RUNAWAYS #9, Pages 1-2. Courtesy of Marvel Comics

By far the strongest aspect of RUNAWAYS #9 is its characterization. The story is filled to the brim with humor of all kinds, but it still never sacrifices a look at the team members. What I have enjoyed so much about Rowell’s run so far is the focus on this unit as a dysfunctional family. While individual characters do break out in certain issues, it always comes straight back to the group dynamics. This stays consistent in this issue, with one of the major focal points being the group going to see a movie together. In all actuality, it shouldn’t work. After all, this feels rather mundane for a superhero story. But for this particular team, it showcases their wholly unique and powerful bond.

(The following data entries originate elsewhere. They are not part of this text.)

Formula; Symmetry; lab value; Functional; Result
SnSr₂BaCl₈; Pmmm, No. 47; -; r2SCAN+rVV10 shifted to the HSE06 gap; "na(589 nm) 1.88; real part of the refractive index for E ∥ b at 589 nm 1.89; refractive index along the c axis at 589 nm 1.89"
SmNdTl₂S₄; P2/m, No. 10; -; r2SCAN+rVV10 shifted to the HSE06 gap; "real part of the refractive index for E ∥ b at 589 nm 2.75; na(589 nm) 2.75; RI (λ = 589 nm, ⊥ ab plane) 2.80"
orthorhombic SmF₃; -; SmF3 (phase not stated): refractive index = 1.595 (at 589 nm), refractive index = 1.595 (at 589 nm, only one index listed); r2SCAN shifted to the HSE06 gap; "na(589 nm) 1.61; real part of the refractive index for E ∥ b at 589 nm 1.60; refractive index along the c axis at 589 nm 1.58"
Bi₃LaO₄Br₄; Amm2, No. 38; -; r2SCAN+rVV10 shifted to the HSE06 gap; "na(589 nm) 2.50; real part of the refractive index for E ∥ b at 589 nm 2.50; refractive index along the c axis at 589 nm 2.32"
C₂H₈N₁₀O₄; P2₁/c, No. 14; -; r2SCAN+rVV10 shifted to the HSE06 gap; "real part of the refractive index for E ∥ b at 589 nm 1.67; 589 nm refractive index along an indicatrix axis inclined at 21° to a 1.84; principal index of refraction at λ = 589 nm with vibration direction 15° from c 1.95"
KNa2MnBr6; P1; -; r2SCAN+U+rVV10 shifted to the HSE06 gap; "refractive index at 589 nm in a direction 34° from the b axis 1.45; 589 nm refractive index along an indicatrix axis inclined at 53° to a 1.71; 589 nm refractive index along an indicatrix axis inclined at 46° to a 2.01"
CoCaSrO₄; P1̄, No. 2; -; r2SCAN+U shifted to the HSE06 gap; "refractive index at 589 nm in a direction 13° from the b axis 1.99; principal index of refraction at λ = 589 nm with vibration direction 18° from c 2.07; 589 nm refractive index along an indicatrix axis inclined at 35° to a 2.12"
BaTm2ZnO5; Pnma; -; r2SCAN shifted to the HSE06 gap; "na(589 nm) 2.02; real part of the refractive index for E ∥ b at 589 nm 2.00; refractive index along the c axis at 589 nm 2.00"
PuIn₂TlI₆; R3, No. 146; -; r2SCAN+rVV10 shifted to the HSE06 gap; "refractive index at 589 nm (E ⊥ c) 2.39; refractive index along the c axis at 589 nm 2.26"
BiTlRa; P3m1, No. 156; -; r2SCAN+rVV10 shifted to the HSE06 gap; "refractive index at 589 nm (E ⊥ c) 4.43; refractive index along the c axis at 589 nm 4.12"
NpRb₃Se₄; P2/c, No. 13; -; r2SCAN+rVV10 shifted to the HSE06 gap; "principal index of refraction at λ = 589 nm with vibration direction 9° from c 1.70; real part of the refractive index for E ∥ b at 589 nm 1.79; refractive index at 589 nm for light polarized almost perpendicular to the bc plane 2.30"
PaCa₂Na₃Te₆; C2/m, No. 12; -; r2SCAN+rVV10 shifted to the HSE06 gap; "RI (λ = 589 nm, ⊥ ab plane) 2.70; real part of the refractive index for E ∥ b at 589 nm 2.82; na(589 nm) 2.83"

With that said, the story also delves deeper into four main Runaways in this issue. Victor, Chase, Karolina, and Molly all take center stage here. While the plot can get a bit muddled from this four way POV, I felt that it really informs the characterization. Chase’s drive to rebuild Victor’s body compared to Victor’s lack of desire to be fixed feels really fun and interesting. Meanwhile, Karolina and Molly’s emotional struggles act as the dramatic centerpoint for RUNAWAYS #9. While I feel that Karolina’s relationship troubles aren’t explored nearly enough here, I am happy for the amount we get to dive into these four character’s heads throughout the issue.

The Golden Years

Runaways #9
RUNAWAYS #9, Page 3. Image courtesy of Marvel Comics

As I mentioned, the plot of RUNAWAYS #9 does get a bit muddled from this four way split in attention. While this does great work showcasing their interiority, their plot points don’t nearly get explored enough. Karolina’s relationship struggles seem to be the primary focus here, but they never truly get resolved. The same goes for both Molly’s inner debate about the merits of immortality. The storyline involving Victor’s body takes up the bulk of this issue’s pages, but it also has the least emotional power. This story feels like a series of interesting side-plots without a major through-line.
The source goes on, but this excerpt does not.